* What to produce: Your reply must consist of the data below, reproduced character for character.

* Dataset content:

without dispersion, has the opposite sign to r²SCAN+rVV10.", "zero_point_term_to_add_eV": {"r²SCAN+rVV10": -0.01}}, {"quantity": "reverse barrier", "definition": "The energy of the saddle less that of the path's end.", "eV": {"r²SCAN+rVV10": 5.19, "HSE06-D3(BJ)": 5.36, "rev-vdW-DF2": 4.97, "RPBE": 5.01}, "agreement": "The slab's 3 methods with dispersion span 0.39 eV, or 8% of r²SCAN+rVV10's value.", "zero_point_term_to_add_eV": {"r²SCAN+rVV10": -0.01}}, {"quantity": "largest rise", "definition": "Each method's own largest rise from one state to a later one, between the reactants and the products, among the states that it calculated. In r²SCAN+rVV10 it's from the adsorbed complex to the saddle.", "eV": {"r²SCAN+rVV10": 0.25, "HSE06-D3(BJ)": 0.63, "rev-vdW-DF2": 0.17, "RPBE": 0.51}, "agreement": "The slab's 3 methods with dispersion span 0.46 eV, or 184% of r²SCAN+rVV10's value.", "zero_point_term_to_add_eV": {"r²SCAN+rVV10": -0.04}}, {"quantity": "adsorption energy", "definition": "The energy of the adsorbed complex less that of the reactants apart. It's negative where the gas binds, before it reacts. Only places near the reacting sites were searched.", "eV": {"r²SCAN+rVV10": -0.48, "HSE06-D3(BJ)": -0.38, "rev-vdW-DF2": -0.33, "RPBE": 0.22}, "agreement": "The slab's 3 methods with dispersion agree on the sign, and span 0.15 eV, or 31% of r²SCAN+rVV10's value. RPBE, without dispersion, has the opposite sign to r²SCAN+rVV10.", "zero_point_term_to_add_eV": {"r²SCAN+rVV10": 0.04}}, {"quantity": "reaction energy", "definition": "The energy of the path's end less that of the reactants apart. It's negative where the step releases energy. The product is the minimum in which this path ends, and may not be the lowest.", "eV": {"r²SCAN+rVV10": -5.43, "HSE06-D3(BJ)": -5.11, "rev-vdW-DF2": -5.13, "RPBE": -4.5}, "agreement": "The slab's 3 methods with dispersion agree on the sign, and span 0.32 eV, or 6% of r²SCAN+rVV10's value. RPBE, without dispersion, has the same sign as r²SCAN+rVV10.", "zero_point_term_to_add_eV": {"r²SCAN+rVV10": 0.01}}], "rate_constants": {"about": "log₁₀ of rates in s⁻¹ over one saddle at one site, by harmonic transition-state theory. Each takes its method's energies, and r²SCAN+rVV10's quantum vibrations of the atoms that the zero-point terms cover, with those under 50 cm⁻¹ raised to that. The spread is that of the methods with dispersion. It isn't the whole error, since tunnelling, other paths, anharmonic motion and the other atoms' entropy are left out. None is given where a barrier is too low for the theory, or from a molecule that the method binds by under 3kT. They haven't been checked against measurements, and aren't rates of growth or etching.", "tables": [{"of": "From the gas over the saddle. It's for a free site and an ideal gas at 1 Torr, and holds while adsorbed molecules mostly desorb again. None is given where they would mostly fill the site.", "rates": [{"celsius": 25, "log10_per_second": {"r²SCAN+rVV10": 4.7, "HSE06-D3(BJ)": -3.4, "rev-vdW-DF2": 3.5, "RPBE": -7.8}, "spread_in_decades": 8.1}, {"celsius": 250, "log10_per_second": {"r²SCAN+rVV10": 3.4, "HSE06-D3(BJ)": -1.3, "rev-vdW-DF2": 2.7, "RPBE": -3.8}, "spread_in_decades": 4.7}, {"celsius": 600, "log10_per_second": {"r²SCAN+rVV10": 2.9, "HSE06-D3(BJ)": 0.1, "rev-vdW-DF2": 2.5, "RPBE": -1.4}, "spread_in_decades": 2.8}]}, {"of": "From the adsorbed complex over the saddle. The molecule can desorb instead, so this doesn't rank gases by how readily they react.", "rates": [{"celsius": 25, "log10_per_second": {"r²SCAN+rVV10": 8.5, "HSE06-D3(BJ)": 2.1, "rev-vdW-DF2": 9.9, "RPBE": null}, "spread_in_decades": 7.8}, {"celsius": 250, "log10_per_second": {"r²SCAN+rVV10": 10.1, "HSE06-D3(BJ)": 6.4, "rev-vdW-DF2": 10.9, "RPBE": null}, "spread_in_decades": 4.5}, {"celsius": 600, "log10_per_second": {"r²SCAN+rVV10": 11.0, "HSE06-D3(BJ)": 8.8, "rev-vdW-DF2": 11.5, "RPBE": null}, "spread_in_decades": 2.7}]}, {"of": "Backwards from the path's end over the saddle.", "rates": [{"celsius": 25, "log10_per_second": {"r²SCAN+rVV10": -75.3, "HSE06-D3(BJ)": -78.2, "rev-vdW-DF2": -71.6, "RPBE": -72.3}, "spread_in_decades": 6.6}, {"celsius": 250, "log10_per_second": {"r²SCAN+rVV10": -37.8, "HSE06-D3(BJ)": -39.4, "rev-vdW-DF2": -35.6, "RPBE": -36.0}, "spread_in_decades": 3.8}, {"celsius": 600, "log10_per_second": {"r²SCAN+rVV10": -17.9, "HSE06-D3(BJ)": -18.8, "rev-vdW-DF2": -16.6, "RPBE": -16.8}, "spread_in_decades": 2.2}]}]}, "states": {"about": "All of these are r²SCAN+rVV10's, unless a key names another method. An atom's number is its place in the cell, 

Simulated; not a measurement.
{"material": "amorphous Sc₀.₆Si₀.₄O₁.₇ on 4H-SiC", "family": "amorphous insulators on GaN and silicon carbide", "design": {"channel": "4H-SiC", "host": "Sc", "guest": "Si", "share": 0.4, "nitrogen": 0}, "what": "one periodic stack of amorphous Sc₀.₆Si₀.₄O₁.₇ and 4H-SiC(0001), with two interfaces", "formula": "Sc24C120H24O80Si136", "method": "Quenched from the melt with the learned potential PET-MAD, and partly relaxed in r²SCAN with the channel's inner planes held. The barriers use this stack's line-up, HSE06 edges for the channel, and dielectric-dependent PBE0 edges for the vibrating glass. The channel is two mirrored halves, whose backs are capped with hydrogen and face each other across a gap.", "check_against_measurements": {"summary": "Barriers for holes were compared with 18 photoemission values from three groups, mostly of simple oxides on GaN. A change of insulator within one group's values was 0.63 eV off, against 1.03 eV for predicting no change, but among the metal oxides alone it was hardly better than predicting no change. Barriers for electrons failed the same check (1.6 eV off, no better than no change), and oxynitrides, the interface's own dipole and the other properties are unchecked.", "properties": {"barrier for holes": {"bar": "missed, with an error in a change of 0.63 eV, where 0.5 was allowed and predicting no change gives 1.03", "least_change_taken_as_resolved": "0.65 eV"}}, "failed": {"barrier for electrons": "an error in a change of 1.63 eV, against a bar of 0.50 and 1.60 for predicting no change"}}, "known_limit": "Against 12 measured cases on GaN and SiC, ten of this method's conduction edges were within about 0.8 eV, as often high as low. MgO's was about 3 eV too low, and that of an oxide of Al and Ti 1.5 eV too high. So a change in the barrier for electrons between insulators was no better than predicting none.", "caveats": ["By our own rule, a cell is partly crystallised if its cations' strongest Bragg peak is over half a perfect crystal's. Glassy ones have 0.15 to 0.4 of it, and some lie between.", "The hybrid's gaps of these glasses can miss those of real films by about 2 eV either way. Silica's is 9.9 eV against a measured 8.9 (Afanas'ev and Stesmans, 2000), and MgO's barriers on GaN are 2.3 eV for holes and 0.1 for electrons, against a measured 1.2 and 2.8 (Supardan and colleagues, 2019)."], "quench_ps": 13.8, "partly_crystallised": false, "strongest_bragg_peak_of_the_cations":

* Task output:
without dispersion, has the opposite sign to r²SCAN+rVV10.", "zero_point_term_to_add_eV": {"r²SCAN+rVV10": -0.01}}, {"quantity": "reverse barrier", "definition": "The energy of the saddle less that of the path's end.", "eV": {"r²SCAN+rVV10": 5.19, "HSE06-D3(BJ)": 5.36, "rev-vdW-DF2": 4.97, "RPBE": 5.01}, "agreement": "The slab's 3 methods with dispersion span 0.39 eV, or 8% of r²SCAN+rVV10's value.", "zero_point_term_to_add_eV": {"r²SCAN+rVV10": -0.01}}, {"quantity": "largest rise", "definition": "Each method's own largest rise from one state to a later one, between the reactants and the products, among the states that it calculated. In r²SCAN+rVV10 it's from the adsorbed complex to the saddle.", "eV": {"r²SCAN+rVV10": 0.25, "HSE06-D3(BJ)": 0.63, "rev-vdW-DF2": 0.17, "RPBE": 0.51}, "agreement": "The slab's 3 methods with dispersion span 0.46 eV, or 184% of r²SCAN+rVV10's value.", "zero_point_term_to_add_eV": {"r²SCAN+rVV10": -0.04}}, {"quantity": "adsorption energy", "definition": "The energy of the adsorbed complex less that of the reactants apart. It's negative where the gas binds, before it reacts. Only places near the reacting sites were searched.", "eV": {"r²SCAN+rVV10": -0.48, "HSE06-D3(BJ)": -0.38, "rev-vdW-DF2": -0.33, "RPBE": 0.22}, "agreement": "The slab's 3 methods with dispersion agree on the sign, and span 0.15 eV, or 31% of r²SCAN+rVV10's value. RPBE, without dispersion, has the opposite sign to r²SCAN+rVV10.", "zero_point_term_to_add_eV": {"r²SCAN+rVV10": 0.04}}, {"quantity": "reaction energy", "definition": "The energy of the path's end less that of the reactants apart. It's negative where the step releases energy. The product is the minimum in which this path ends, and may not be the lowest.", "eV": {"r²SCAN+rVV10": -5.43, "HSE06-D3(BJ)": -5.11, "rev-vdW-DF2": -5.13, "RPBE": -4.5}, "agreement": "The slab's 3 methods with dispersion agree on the sign, and span 0.32 eV, or 6% of r²SCAN+rVV10's value. RPBE, without dispersion, has the same sign as r²SCAN+rVV10.", "zero_point_term_to_add_eV": {"r²SCAN+rVV10": 0.01}}], "rate_constants": {"about": "log₁₀ of rates in s⁻¹ over one saddle at one site, by harmonic transition-state theory. Each takes its method's energies, and r²SCAN+rVV10's quantum vibrations of the atoms that the zero-point terms cover, with those under 50 cm⁻¹ raised to that. The spread is that of the methods with dispersion. It isn't the whole error, since tunnelling, other paths, anharmonic motion and the other atoms' entropy are left out. None is given where a barrier is too low for the theory, or from a molecule that the method binds by under 3kT. They haven't been checked against measurements, and aren't rates of growth or etching.", "tables": [{"of": "From the gas over the saddle. It's for a free site and an ideal gas at 1 Torr, and holds while adsorbed molecules mostly desorb again. None is given where they would mostly fill the site.", "rates": [{"celsius": 25, "log10_per_second": {"r²SCAN+rVV10": 4.7, "HSE06-D3(BJ)": -3.4, "rev-vdW-DF2": 3.5, "RPBE": -7.8}, "spread_in_decades": 8.1}, {"celsius": 250, "log10_per_second": {"r²SCAN+rVV10": 3.4, "HSE06-D3(BJ)": -1.3, "rev-vdW-DF2": 2.7, "RPBE": -3.8}, "spread_in_decades": 4.7}, {"celsius": 600, "log10_per_second": {"r²SCAN+rVV10": 2.9, "HSE06-D3(BJ)": 0.1, "rev-vdW-DF2": 2.5, "RPBE": -1.4}, "spread_in_decades": 2.8}]}, {"of": "From the adsorbed complex over the saddle. The molecule can desorb instead, so this doesn't rank gases by how readily they react.", "rates": [{"celsius": 25, "log10_per_second": {"r²SCAN+rVV10": 8.5, "HSE06-D3(BJ)": 2.1, "rev-vdW-DF2": 9.9, "RPBE": null}, "spread_in_decades": 7.8}, {"celsius": 250, "log10_per_second": {"r²SCAN+rVV10": 10.1, "HSE06-D3(BJ)": 6.4, "rev-vdW-DF2": 10.9, "RPBE": null}, "spread_in_decades": 4.5}, {"celsius": 600, "log10_per_second": {"r²SCAN+rVV10": 11.0, "HSE06-D3(BJ)": 8.8, "rev-vdW-DF2": 11.5, "RPBE": null}, "spread_in_decades": 2.7}]}, {"of": "Backwards from the path's end over the saddle.", "rates": [{"celsius": 25, "log10_per_second": {"r²SCAN+rVV10": -75.3, "HSE06-D3(BJ)": -78.2, "rev-vdW-DF2": -71.6, "RPBE": -72.3}, "spread_in_decades": 6.6}, {"celsius": 250, "log10_per_second": {"r²SCAN+rVV10": -37.8, "HSE06-D3(BJ)": -39.4, "rev-vdW-DF2": -35.6, "RPBE": -36.0}, "spread_in_decades": 3.8}, {"celsius": 600, "log10_per_second": {"r²SCAN+rVV10": -17.9, "HSE06-D3(BJ)": -18.8, "rev-vdW-DF2": -16.6, "RPBE": -16.8}, "spread_in_decades": 2.2}]}]}, "states": {"about": "All of these are r²SCAN+rVV10's, unless a key names another method. An atom's number is its place in the cell, 

Simulated; not a measurement.
{"material": "amorphous Sc₀.₆Si₀.₄O₁.₇ on 4H-SiC", "family": "amorphous insulators on GaN and silicon carbide", "design": {"channel": "4H-SiC", "host": "Sc", "guest": "Si", "share": 0.4, "nitrogen": 0}, "what": "one periodic stack of amorphous Sc₀.₆Si₀.₄O₁.₇ and 4H-SiC(0001), with two interfaces", "formula": "Sc24C120H24O80Si136", "method": "Quenched from the melt with the learned potential PET-MAD, and partly relaxed in r²SCAN with the channel's inner planes held. The barriers use this stack's line-up, HSE06 edges for the channel, and dielectric-dependent PBE0 edges for the vibrating glass. The channel is two mirrored halves, whose backs are capped with hydrogen and face each other across a gap.", "check_against_measurements": {"summary": "Barriers for holes were compared with 18 photoemission values from three groups, mostly of simple oxides on GaN. A change of insulator within one group's values was 0.63 eV off, against 1.03 eV for predicting no change, but among the metal oxides alone it was hardly better than predicting no change. Barriers for electrons failed the same check (1.6 eV off, no better than no change), and oxynitrides, the interface's own dipole and the other properties are unchecked.", "properties": {"barrier for holes": {"bar": "missed, with an error in a change of 0.63 eV, where 0.5 was allowed and predicting no change gives 1.03", "least_change_taken_as_resolved": "0.65 eV"}}, "failed": {"barrier for electrons": "an error in a change of 1.63 eV, against a bar of 0.50 and 1.60 for predicting no change"}}, "known_limit": "Against 12 measured cases on GaN and SiC, ten of this method's conduction edges were within about 0.8 eV, as often high as low. MgO's was about 3 eV too low, and that of an oxide of Al and Ti 1.5 eV too high. So a change in the barrier for electrons between insulators was no better than predicting none.", "caveats": ["By our own rule, a cell is partly crystallised if its cations' strongest Bragg peak is over half a perfect crystal's. Glassy ones have 0.15 to 0.4 of it, and some lie between.", "The hybrid's gaps of these glasses can miss those of real films by about 2 eV either way. Silica's is 9.9 eV against a measured 8.9 (Afanas'ev and Stesmans, 2000), and MgO's barriers on GaN are 2.3 eV for holes and 0.1 for electrons, against a measured 1.2 and 2.8 (Supardan and colleagues, 2019)."], "quench_ps": 13.8, "partly_crystallised": false, "strongest_bragg_peak_of_the_cations":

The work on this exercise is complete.